Possibly one of the more memorable quotes from classic literature from Pride & Prejudice and, of course it means I get an excuse to put a picture of Colin Firth as the gorgeous Mr Darcy on the blog.

But seriously, is it indeed a failing, if your good opinion about something, or someone, is lost and you find it hard to change your mind back again, for want of a better expression?

Let’s take, brussel sprouts, for example. To be honest I actually love them – could quite happily eat a plate with nothing else – in fact I did just that one Christmas…

But obviously for many they are, quite clearly, the food of the devil, vile, little green balls that are like bullets and taste disgusting.

How many people who do not like brussel sprouts, would try them and be honest enough to say, if they did, that they were not too bad – I know that’s going off into the realms of total fantasy, but for the purpose of this exercise is it a failing that they have a bad opinion about brussel sprouts, or is it a failing they may not try them, or is it not actually a failing at all, but merely a case of personal taste being different?

After all we are all different.

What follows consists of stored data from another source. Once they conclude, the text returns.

-0.0, -0.01, 0.01, 0.01, -0.01, -0.0, 2.37, 0.0, -0.0, -2.37, 0.0, 0.0, -0.0, -0.0, 0.0, 0.0, 2.38, -0.0, 0.0, -2.38, -0.0, -0.0, 0.0, -0.0, -0.0, 0.0, 2.37, 0.0, 0.0, -2.37, 0.0, 0.0, 0.0, -0.0, -0.0, 0.0, 2.39, 0.0, 0.0, -2.41, 0.0, 0.01, 0.01, -0.0, -0.01, -0.0, 2.3, 0.0, -0.0, -2.25, -0.0, 0.02, 0.0, -0.02, -0.01, -0.0, 3.03, -0.01, -0.0, -2.4, -0.01, -0.0, -0.03], "structure": {"cell_A": [[4.359, 6.165, 0.0], [-8.719, 6.165, 0.0], [0.0, 0.0, 61.44]], "symbols": "Al Sb Al Sb Al Sb Al Sb Al Sb Al Sb Al Sb Al Sb Al Sb Al Sb Al Sb Al Sb Al Sb Al Sb Al Sb Al Sb Al Sb Al Sb Al Sb Al Sb Al Sb Al Sb Al Sb Al Sb Al Sb Al Sb Al Sb Al Sb Al Sb Al Sb Al Sb Al Sb Al Sb O O Sr Mn O Sr Mn O O O O O Sr Mn O Sr Mn O O O O O Sr Mn O Sr Mn O O O O O Sr Mn O Sr Mn O O O O O Sr Mn O Sr Mn O O O O O Sr Mn O Sr Mn O O O O O Sr Mn O Sr Mn O O O O O Sr Mn O Sr Mn O O O O O Sr Mn O Sr Mn O O O O O Sr Mn O Sr Mn O O O O O Sr Mn O Sr Mn O O O O O Sr Mn O Sr Mn O O O O O Sr Mn O Sr Mn O O O O O Sr Mn O Sr Mn O O O O O Sr Mn O Sr Mn O O O O O Sr Mn O Sr Mn O O O O O Sr Mn O Sr Mn O O O O O Sr Mn O Sr Mn O O O", "substrate_atoms": 66, "positions_from_the_learned_potential_A": [[-4.37, 6.65, 7.7], [-2.18, 7.9, 6.89], [-2.18, 9.22, 9.22], [-4.36, 10.77, 9.36], [-4.36, 6.19, 11.52], [-2.18, 7.74, 11.47], [-2.18, 9.25, 13.67], [-4.36, 10.79, 13.67], [-4.36, 6.17, 15.85], [-2.18, 7.71, 15.85], [-2.18, 9.25, 18.03], [-4.36, 10.79, 18.03], [-4.36, 6.17, 20.21], [-2.18, 7.71, 20.21], [-2.18, 9.25, 22.39], [-4.36, 10.79, 22.39], [-4.43, 6.17, 24.56], [-2.22, 7.66, 24.58], [-2.41, 9.31, 26.7], [-4.37, 11.05, 27.0], [-4.55, 5.66, 28.83], [-2.43, 7.36, 28.58], [-0.01, 0.49, 7.7], [-6.54, 7.9, 6.89], [-6.54, 9.22, 9.22], [0.0, 4.61, 9.36], [-0.0, 0.02, 11.52], [-6.54, 7.74, 11.47], [-6.54, 9.25, 13.67], [0.0, 4.62, 13.67], [0.0, 0.0, 15.85], [-6.54, 7.71, 15.85], [-6.54, 9.25, 18.03], [0.0, 4.62, 18.03], [-8.72, 6.17, 20.21], [-6.54, 7.71, 20.21], [2.18, 3.08, 22.39], [0.0, 4.62, 22.39], [-4.31, 12.27, 24.65], [-6.55, 7.76, 24.56], [-6.35, 9.3, 26.75], [0.09, 4.6, 26.83], [0.03, 0.84, 29.44], [-6.22, 7.67, 28.77], [-0.01, 6.65, 7.7], [-2.18, 1.73, 6.89], [-2.18, 3.06, 9.22], [-4.36, 4.61, 9.36], [-0.0, 6.19, 11.52], [-2.18, 1.57, 11.47], [-2.18, 3.08, 13.67], [-4.36, 4.62, 13.67], [0.0, 6.17, 15.85], [-2.18, 1.54, 15.85], [-2.18, 3.08, 18.03], [-4.36, 4.62, 18.03], [0.0, 6.17, 20.21], [-2.18, 1.54, 20.21], [-2.18, 3.08, 22.39], [-4.36, 4.62, 22.39], [0.01, 6.14, 24.64], [2.23, 7.63, 24.46], [-2.1, 3.08, 26.54], [-4.41, 4.4, 26.55], [0.01, 6.44, 28.83], [-2.37, 1.95, 28.81], [-4.66, 4.84, 54.55], [-2.48, 7.92, 54.55], [-2.4, 10.18, 53.58], [0.7, 1.05, 53.31], [-6.66, 8.56, 53.39], [-4.58, 7.1, 53.58], [2.88, 4.13, 53.31], [-4.48, 11.65, 53.39], [-4.55, 9.38, 52.25], [-2.39, 7.86, 51.87], [-6.73, 6.3, 52.25], [-4.57, 4.78, 51.87], [-6.82, 8.68, 50.68], [-3.58, 8.7, 50.71], [-2.5, 10.24, 50.71], [-4.64, 11.76, 50.68], [-5.76, 5.61, 50.71], [-4.68, 7.16, 50.71], [-4.72, 4.88, 49.29], [-6.89, 6.41, 49.41], [-2.54, 7.96, 49.29], [-4.71, 9.5, 49.42], [-2.51, 10.25, 48.01], [-7.95, 7.17, 48.01], [-6.86, 8.71, 48.01], [-4.68, 7.17, 48.01], [-5.77, 10.25, 48.01], [-4.68, 11.79, 48.01], [-4.68, 9.48, 46.66], [-2.51, 7.94, 46.66], [-6.86, 6.4, 46.66], [-4.68, 4.86, 46.66], [-6.86, 8.71, 45.32], [-3.6, 8.71, 45.32], [-2.51, 10.25, 45.32], [-4.68, 11.79, 45.32], [-5.77, 5.63, 45.32], [-4.68, 7.17, 45.32], [-4.68, 4.86, 43.98], [-6.86, 6.4, 43.98], [-2.51, 7.94, 43.98], [-4.68, 9.48, 43.98], [-2.51, 10.25, 42.63], [-7.95, 7.17, 42.63], [-6.86, 8.71, 42.63], [-4.68, 7.17, 42.63], [-5.77, 10.25, 42.63], [-4.68, 11.79, 42.63], [-4.68, 9.48, 41.29], [-2.51, 7.94, 41.29], [-6.86, 6.4, 41.29], [-4.68, 4.86, 41.29], [-6.86, 8.71, 39.94], [-3.6, 8.71, 39.94], [-2.51, 10.25, 39.94], [-4.68, 11.79, 39.94], [-5.77, 5.63, 39.94], [-4.68, 7.17, 39.94], [-4.68, 4.86, 38.6], [-6.86, 6.4, 38.6], [-2.51, 7.94, 38.6], [-4.68, 9.48, 38.6], [-2.51, 10.25, 37.26], [-7.95, 7.17, 37.26], [-6.86, 8.71, 37.26], [-4.68, 7.17, 37.26], [-5.77, 10.25, 37.26], [-4.68, 11.79, 37.26], [-4.7, 9.47, 35.85], [-2.52, 7.89, 35.86], [-6.88, 6.42, 35.86], [-4.66, 4.91, 35.88], [-6.86, 8.72, 34.67], [-3.56, 8.72, 34.51], [-2.43, 10.21, 34.61], [-4.67, 11.75, 34.64], [-5.78, 5.62, 34.54], [-4.73, 7.21, 34.41], [-4.67, 4.85, 33.18], [-6.92, 6.17, 33.11], [-2.48, 7.93, 33.13], [-4.49, 9.64, 33.07], [-2.42, 10.22, 31.69], [-7.92, 7.29, 32.0], [-6.67, 8.54, 32.2], [-4.57, 7.16, 31.84], [-5.83, 10.16, 31.84], [-8.21, 5.9, 30.86], [-2.48, 7.98, 30.54], [-4.63, 4.92, 30.45], [-0.3, 1.75, 54.55], [1.88, 4.83, 54.55], [1.96, 7.1, 53.58], [-3.66, 4.13, 53.31], [-2.3, 5.48, 53.39], [-0.22, 4.01, 53.58], [-1.48, 7.21, 53.31], [-0.12, 8.56, 53.39], [-0.19, 6.3, 52.25], [1.97, 4.77, 51.87], [-2.37, 3.22, 52.25], [-0.21, 1.69, 51.87], [-2.47, 5.6, 50.68], [0.78, 5.61, 50.71], [1.86, 7.16, 50.71], [-0.29, 8.68, 50.68], [-1.4, 2.53, 50.71], [-0.32, 4.08, 50.71], [-0.36, 1.79, 49.29], [-2.53, 3.33, 49.41], [1.82, 4.88, 49.29], [-0.35, 6.42, 49.42], [1.85, 7.17, 48.01], [-3.6, 4.09, 48.01], [-2.51, 5.63, 48.01], [-0.33, 4.09, 48.01], [-1.42, 7.17, 48.01], [-0.33, 8.71, 48.01], [-0.33, 6.4, 46.66], [1.85, 4.86, 46.66], [-2.51, 3.31, 46.66], [-0.33, 1.77, 46.66], [-2.51, 5.63, 45.32], [0.76, 5.63, 45.32], [1.85, 7.17, 45.32], [-0.33, 8.71, 45.32], [-1.42, 2.54, 45.32], [-0.33, 4.09, 45.32], [-0.33, 1.77, 43.98], [-2.51, 3.31, 43.98], [1.85, 4.86, 43.98], [-0.33, 6.4, 43.98], [1.85, 7.17, 42.63], [-3.6, 4.09, 42.63], [-2.51, 5.63, 42.63], [-0.33, 4.09, 42.63], [-1.42, 7.17, 42.63], [-0.33, 8.71, 42.63], [-0.33, 6.4, 41.29], [1.85, 4.86, 41.29], [-2.51, 3.31, 41.29], [-0.33, 1.77, 41.29], [-2.51, 5.63, 39.94], [0.76, 5.63, 39.94], [1.85, 7.17, 39.94], [-0.33, 8.71, 39.94], [-1.42, 2.54, 39.94], [-0.33, 4.09, 39.94], [-0.33, 1.77, 38.6], [-2.51, 3.31, 38.6], [1.85, 4.86, 38.6], [-0.33, 6.4, 38.6], [1.85, 7.17, 37.26], [-3.6, 4.09, 37.26], [-2.51, 5.63, 37.26], [-0.33, 4.09, 37.26], [-1.42, 7.17, 37.26], [-0.33, 8.71, 37.26], [-0.34, 6.36, 35.89], [1.86, 4.84, 35.88], [-2.52, 3.36, 35.83], [-0.34, 1.79, 35.93], [-2.49, 5.64, 34.55], [0.76, 5.64, 34.56], [1.82, 7.2, 34.58], [-0.33, 8.7, 34.55], [-1.42, 2.53, 34.58], [-0.29, 4.04, 34.46], [-0.36, 1.54, 33.32], [-2.42, 3.26, 33.03], [1.88, 4.95, 33.16], [-0.33, 6.42, 33.2], [1.85, 7.2, 31.88], [-3.65, 4.14, 31.85], [-2.45, 5.54, 31.82], [-0.35, 4.15, 31.88], [-1.35, 7.14, 31.76], [-0.23, 8.71, 31.84], [-0.18, 6.23, 30.6], [-0.19, 2.06, 30.78]], "relaxed_positions_A": [[-4.37, 6.65, 7.7], [-2.18, 7.9, 6.89], [-2.18, 9.22, 9.22], [-4.36, 10.77, 9.36], [-4.36, 6.19, 11.52], [-2.18, 7.74, 11.47], [-2.18, 9.25, 13.67], [-4.36, 10.79, 13.67], [-4.36, 6.17, 15.85], [-2.18, 7.71, 15.85], [-2.18, 9.25, 18.03], [-4.36, 10.79, 18.03], [-4.36, 6.17, 20.21], [-2.18, 7.71, 20.21], [-2.18, 9.25, 22.39], [-4.36, 10.79, 22.39], [-4.43, 6.16, 24.56], [-2.23, 7.66, 24.59], [-2.4, 9.27, 26.71], [-4.44, 10.94, 27.01], [-4.49, 5.66, 28.92], [-2.48, 7.41, 28.67], [-0.01, 0.49, 7.7], [-6.54, 7.9, 6.89], [-6.54, 9.22, 9.22], [0.0, 4.61, 9.36], [-0.0, 0.02, 11.52], [-6.54, 7.74, 11.47], [-6.54, 9.25, 13.67], [0.0, 4.62, 13.67], [0.0, 0.0, 15.85], [-6.54, 7.71, 15.85], [-6.54, 9.25, 18.03], [0.0, 4.62, 18.03], [-8.72, 6.17, 20.21], [-6.54, 7.71, 20.21], [2.18, 3.08, 22.39], [0.0, 4.62, 22.39], [-4.36, 12.24, 24.66], [-6.59, 7.71, 24.56], [-6.48, 9.23, 26.75], [0.01, 4.55, 26.83], [-0.17, 0.5, 29.6], [-6.53, 7.33, 28.63], [-0.01, 6.65, 7.7], [-2.18, 1.73, 6.89], [-2.18, 3.06, 9.22], [-4.36, 4.61, 9.36], [-0.0, 6.19, 11.52], [-2.18, 1.57, 11.47], [-2.18, 3.08, 13.67], [-4.36, 4.62, 13.67], [0.0, 6.17, 15.85], [-2.18, 1.54, 15.85], [-2.18, 3.08, 18.03], [-4.36, 4.62, 18.03], [0.0, 6.17, 20.21], [-2.18, 1.54, 20.21], [-2.18, 3.08, 22.39], [-4.36, 4.62, 22.39], [-0.03, 6.11, 24.63], [2.18, 7.6, 24.44], [-2.17, 3.1, 26.46], [-4.45, 4.43, 26.6], [-0.15, 6.3, 28.9], [-2.31, 1.38, 28.37], [-4.58, 4.86, 54.53], [-2.4, 7.95, 54.53], [-2.32, 10.21, 53.56], [0.78, 1.08, 53.29], [-6.58, 8.59, 53.37], [-4.5, 7.12, 53.56], [2.96, 4.16, 53.29], [-4.4, 11.68, 53.37], [-4.47, 9.41, 52.23], [-2.31, 7.89, 51.85], [-6.65, 6.33, 52.23], [-4.49, 4.81, 51.85], [-6.74, 8.71, 50.66], [-3.5, 8.73, 50.7], [-2.42, 10.27, 50.7], [-4.56, 11.79, 50.66], [-5.68, 5.64, 50.7], [-4.6, 7.19, 50.7], [-4.64, 4.91, 49.28], [-6.81, 6.44, 49.4], [-2.46, 7.99, 49.28], [-4.63, 9.53, 49.4], [-2.42, 10.28, 47.99], [-7.87, 7.2, 47.99], [-6.78, 8.74, 47.99], [-4.6, 7.2, 47.99], [-5.69, 10.28, 47.99], [-4.6, 11.82, 47.99], [-4.6, 9.51, 46.65], [-2.42, 7.97, 46.65], [-6.78, 6.43, 46.65], [-4.6, 4.88, 46.65], [-6.78, 8.74, 45.3], [-3.51, 8.74, 45.3], [-2.42, 10.28, 45.3], [-4.6, 11.82, 45.3], [-5.69, 5.66, 45.3], [-4.6, 7.2, 45.3], [-4.6, 4.88, 43.96], [-6.78, 6.43, 43.96], [-2.42, 7.97, 43.96], [-4.6, 9.51, 43.96], [-2.42, 10.28, 42.62], [-7.87, 7.2, 42.62], [-6.78, 8.74, 42.62], [-4.6, 7.2, 42.62], [-5.69, 10.28, 42.62], [-4.6, 11.82, 42.62], [-4.6, 9.51, 41.27], [-2.42, 7.97, 41.27], [-6.78, 6.43, 41.27], [-4.6, 4.88, 41.27], [-6.78, 8.74, 39.93], [-3.51, 8.74, 39.93], [-2.42, 10.28, 39.93], [-4.6, 11.82, 39.93], [-5.69, 5.66, 39.93], [-4.6, 7.2, 39.93], [-4.6, 4.88, 38.59], [-6.78, 6.43, 38.59], [-2.42, 7.97, 38.59], [-4.6, 9.51, 38.59], [-2.42, 10.28, 37.24], [-7.87, 7.2, 37.24], [-6.78, 8.74, 37.24], [-4.6, 7.2, 37.24], [-5.69, 10.28, 37.24], [-4.6, 11.82, 37.24], [-4.6, 9.5, 35.87], [-2.43, 7.92, 35.9], [-6.83, 6.47, 35.86], [-4.61, 4.95, 35.93], [-6.77, 8.74, 34.58], [-3.48, 8.76, 34.54], [-2.36, 10.25, 34.64], [-4.58, 11.8, 34.64], [-5.69, 5.64, 34.55], [-4.64, 7.24, 34.48], [-4.61, 4.89, 33.29], [-6.79, 6.26, 33.08], [-2.36, 7.96, 33.18], [-4.38, 9.58, 33.17], [-2.27, 10.21, 31.84], [-7.83, 7.29, 31.91], [-6.64, 8.68, 31.8], [-4.51, 7.16, 31.99], [-5.61, 10.29, 31.82], [-8.78, 5.54, 31.0], [-2.48, 8.03, 30.58], [-4.62, 4.96, 30.49], [-0.22, 1.78, 54.53], [1.96, 4.86, 54.53], [2.04, 7.12, 53.56], [-3.58, 4.16, 53.29], [-2.22, 5.51, 53.37], [-0.14, 4.04, 53.56], [-1.4, 7.24, 53.29], [-0.04, 8.59, 53.37], [-0.11, 6.33, 52.23], [2.05, 4.8, 51.85], [-2.29, 3.25, 52.23], [-0.13, 1.72, 51.85], [-2.39, 5.63, 50.66], [0.86, 5.64, 50.7], [1.94, 7.19, 50.7], [-0.21, 8.71, 50.66], [-1.32, 2.56, 50.7], [-0.24, 4.11, 50.7], [-0.28, 1.82, 49.28], [-2.45, 3.36, 49.4], [1.9, 4.91, 49.28], [-0.27, 6.44, 49.4], [1.93, 7.2, 47.99], [-3.51, 4.11, 47.99], [-2.42, 5.66, 47.99], [-0.25, 4.11, 47.99], [-1.34, 7.2, 47.99], [-0.25, 8.74, 47.99], [-0.25, 6.43, 46.65], [1.93, 4.88, 46.65], [-2.42, 3.34, 46.65], [-0.25, 1.8, 46.65], [-2.42, 5.66, 45.3], [0.84, 5.66, 45.3], [1.93, 7.2, 45.3], [-0.25, 8.74, 45.3], [-1.34, 2.57, 45.3], [-0.25, 4.11, 45.3], [-0.25, 1.8, 43.96], [-2.42, 3.34, 43.96], [1.93, 4.88, 43.96], [-0.25, 6.43, 43.96], [1.93, 7.2, 42.62], [-3.51, 4.11, 42.62], [-2.42, 5.66, 42.62], [-0.25, 4.11, 42.62], [-1.34, 7.2, 42.62], [-0.25, 8.74, 42.62], [-0.25, 6.43, 41.27], [1.93, 4.88, 41.27], [-2.42, 3.34, 41.27], [-0.25, 1.8, 41.27], [-2.42, 5.66, 39.93], [0.84, 5.66, 39.93], [1.93, 7.2, 39.93], [-0.25, 8.74, 39.93], [-1.34, 2.57, 39.93], [-0.25, 4.11, 39.93], [-0.25, 1.8, 38.59], [-2.42, 3.34, 38.59], [1.93, 4.88, 38.59], [-0.25, 6.43, 38.59], [1.93, 7.2, 37.24], [-3.51, 4.11, 37.24], [-2.42, 5.66, 37.24], [-0.25, 4.11, 37.24], [-1.34, 7.2, 37.24], [-0.25, 8.74, 37.24], [-0.25, 6.39, 35.92], [1.96, 4.87, 35.87], [-2.44, 3.4, 35.87], [-0.28, 1.83, 35.95], [-2.41, 5.65, 34.58], [0.87, 5.66, 34.56], [1.88, 7.24, 34.62], [-0.24, 8.74, 34.58], [-1.32, 2.55, 34.57], [-0.19, 4.08, 34.5], [-0.28, 1.67, 33.35], [-2.33, 3.29, 33.09], [1.96, 5.02, 33.16], [-0.24, 6.43, 33.24], [1.9, 7.23, 31.98], [-3.51, 4.12, 31.85], [-2.36, 5.61, 31.83], [-0.21, 4.09, 31.96], [-1.28, 7.14, 31.85], [-0.16, 8.68, 31.79], [-0.08, 6.18, 30.63], [-0.31, 1.9, 30.69]], "largest_force_eV_per_A": 0.166}, "notes_on_the_results": {"warnings": ["Alone, the slab of SrMnO₃ has states deep in its gap, as a face that isn't fully reconstructed does. Its bare levels, the dipole and the work may therefore be far from a real surface's, and so may the line-up where the crystals hardly bond.", "The joined cell has rearranged, moving an atom of O in SrMnO₃ by 2.4 Å, and another search could end elsewhere.", "Alone, the slab of SrMnO₃ has rearranged, moving an atom of O by 2.6 Å, much as in the joined cell. Its bare levels are that slab's, and the work is measured against it.", "Relaxation hadn't settled in the joined cell (0.17 eV/Å)."]}, "run_times": ["structure search 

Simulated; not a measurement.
{"material": "CoGa₃ on diamond(110)", "family": "contacts to diamond", "design": {"semiconductor": "diamond", "face": "(110)", "contact": "CoGa3", "termination": null}, "name": "CoGa₃ on diamond(110)", "semiconductor": "diamond", "semiconductor_face": "(110)", "contact": "CoGa3", "contact_structure": "relaxed from COD 1536084", "contact_space_group": "P4_2/mnm", "spin": "none, so any magnetic order is left out", "terminating_element": null, "segregated_element": null, "method": "Periodic cells of alternating semiconductor and contact, each with two interfaces and its own orientation of the contact, which takes the strain. The learned potential PET-MAD chose each cell's endings and arrangement. Our DFT code then relaxed all but the semiconductor's middle in r²SCAN (PAW, 480 eV). A barrier joins r²SCAN's Fermi level to the bulk's HSE06 band edges through the electrostatic potential in that middle, with spin–orbit coupling in the valence edge. It and the interface energy are means of the cell's two interfaces. The interface energy is against the bulk semiconductor and the strained contact, whose strain energy is the learned potential's, at the chemical potentials given, which are in the middle of any range that is left free, and against the pure element for any added atoms. That with no reservoir has each cell at the potentials that favour it least, of those that the two crystals allow. A relaxation has settled once its forces are under 0.12 eV/Å and the next step promises under 0.03 eV, or once they are under 0.35 eV/Å and two steps have gained under 0.03 eV.", "check_against_measurements": {"summary": "This method failed its comparison with measurements on such contacts. Against published hole barriers of 38 contacts on bare or terminated diamond, it was 0.62 eV off (root mean square), and 0.31 eV too high on average. The difference between two contacts or terminations was 0.66 eV off, which ties with the 0.67 eV of predicting none. Compounds and interface energies are unchecked. That comparison came before terminated faces were made to keep their order, and a rerun of most of those cases was no 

0.5971], ["Hf", 0.5911, 0.3517, 0.7153], ["O", 0.5729, 0.8963, 0.2187], ["O", 0.3876, 0.7087, 0.3201], ["Mg", 0.2588, 0.7636, 0.3449], ["Hf", 0.4223, 0.5221, 0.7309], ["O", 0.3554, 0.9388, 0.6149], ["Mg", 0.9664, 0.5995, 0.6752], ["O", 0.5399, 0.3165, 0.6419], ["Mg", 0.41, 0.8236, 0.6605], ["O", 0.2536, 0.5405, 0.4288], ["O", 0.479, 0.6392, 0.5105], ["Hf", 0.5369, 0.3907, 0.4076], ["Mg", 0.4478, 0.2771, 0.526], ["Hf", 0.8975, 0.0519, 0.337], ["O", 0.2408, 0.0035, 0.7934], ["O", 0.8786, 0.6893, 0.5131], ["O", 0.4044, 0.8425, 0.7932], ["Mg", 0.4057, 0.6061, 0.3772], ["O", 0.1471, 0.7506, 0.5042], ["O", 0.9525, 0.4173, 0.452], ["Mg", 0.1076, 0.0417, 0.5572], ["O", 0.661, 0.5809, 0.4378], ["O", 0.1013, 0.0635, 0.7003], ["O", 0.9349, 0.3601, 0.3585], ["O", 0.0102, 0.7937, 0.6868], ["O", 0.8063, 0.1582, 0.4917], ["O", 0.7881, 0.8286, 0.6982], ["O", 0.4245, 0.3436, 0.7543], ["Hf", 0.375, 0.0112, 0.4529], ["Mg", 0.5347, 0.8102, 0.4719], ["Hf", 0.1909, 0.5003, 0.6182], ["Mg", 0.856, 0.0129, 0.4548], ["O", 0.1174, 0.2851, 0.4793], ["H", 0.497, 0.8968, 0.2007], ["H", 0.9154, 0.3035, 0.3266], ["H", 0.5365, 0.5755, 0.2068], ["H", 0.0865, 0.0136, 0.2753], ["H", 0.0592, 0.1948, 0.8166], ["H", 0.1371, 0.9476, 0.9183], ["H", 0.7872, 0.6268, 0.8583], ["H", 0.2504, 0.478, 0.8182]]}, "definitions": "The barrier for holes is the channel's valence edge less the insulator's, and that for electrons is the insulator's conduction edge less the channel's. By our own rule, the glass's valence edge passes over one filled level for every 20 anions, which in oxides usually puts it 0.2 to 0.7 eV under the highest, and with nitrogen can put it further. Its conduction edge passes over up to as many empty levels that are spread over fewer than ten atoms.", "run_times": ["r²SCAN and HSE06 on the channel in our DFT code, 2 runs (3 to 12 atoms): 8 to 30 s each on 16 vCPUs (AMD EPYC, Intel Xeon).", "melt, quench and vibrations of the glass with PET-MAD, 6 runs (113 atoms): 3,678 to 3,972 s each on 4 vCPUs (AMD EPYC).", "r²SCAN relaxation of the glass in our DFT code, 6 runs (113 atoms): 161 to 482 s each on 16 vCPUs (AMD EPYC, Intel Xeon).", "levels of the glass in our DFT code, once with HSE06 and twice with dielectric-dependent PBE0, 6 runs (113 atoms): 420 to 601 s each on 16 vCPUs (AMD EPYC).", "melt and quench of the film with PET-MAD, 16 runs (137 atoms): 1,039 to 3,076 s each on 4 vCPUs (AMD EPYC, Intel Xeon).", "relaxation of the sheet on the film with PET-MAD and D3, 16 runs (173 atoms): 224 to 671 s each on 4 vCPUs (AMD EPYC, Intel Xeon).", "r²SCAN+rVV10 relaxation of the stack in our DFT code, 16 runs (173 atoms): 75 to 170 s each on 16 vCPUs (AMD EPYC, Intel Xeon)."]}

We cannot all like the same things or indeed have the same opinions about topics like football, politics, who the most beautiful man/woman is in the world, etc.

But that’s things, and in my ‘opinion’ a totally different kettle of fish to people.

If someone betrays your confidence by blabbing your secrets, or the person who said they never wanted to hurt you did just that, or a person pretends to be all sweetness and light to you when all the time they are whispering behind your back is it a failing to not trust that person again?

I don’t trust people easily any more.

And I’m sad that I feel I can’t trust easily any more.

Does that mean I’m a bad person for being cautious about who I confide in after my confidences have been spread around for no more than malicious enjoyment?

Does that mean I’m a bad person for never wanting to trust a man again after all the times I’ve been lied to, let down, used and left heartbroken?

Is it indeed a failing in my psychological make-up that once someone has betrayed me, lost my trust or hurt my feelings that I find it hard to forget?

I can forgive, because that brings my own peace of mind – they know why they did what they did, I can’t change that (no matter how much sometimes I wish I could) – but by forgiving them for hurting me and ensuring another brick gets put up around me I can at least find peace within myself.

I wouldn’t say it was a failing though, because at the end of the day by being cautious about who I trust in the future I am protecting myself – it’s not a foolproof method, but at least I hope it will not make the sting too painful.

And when it comes to football, politics and other such contentious issues I can only quote another famous line from literature “I suggest you stick to two subjects – the weather and everyone’s health!”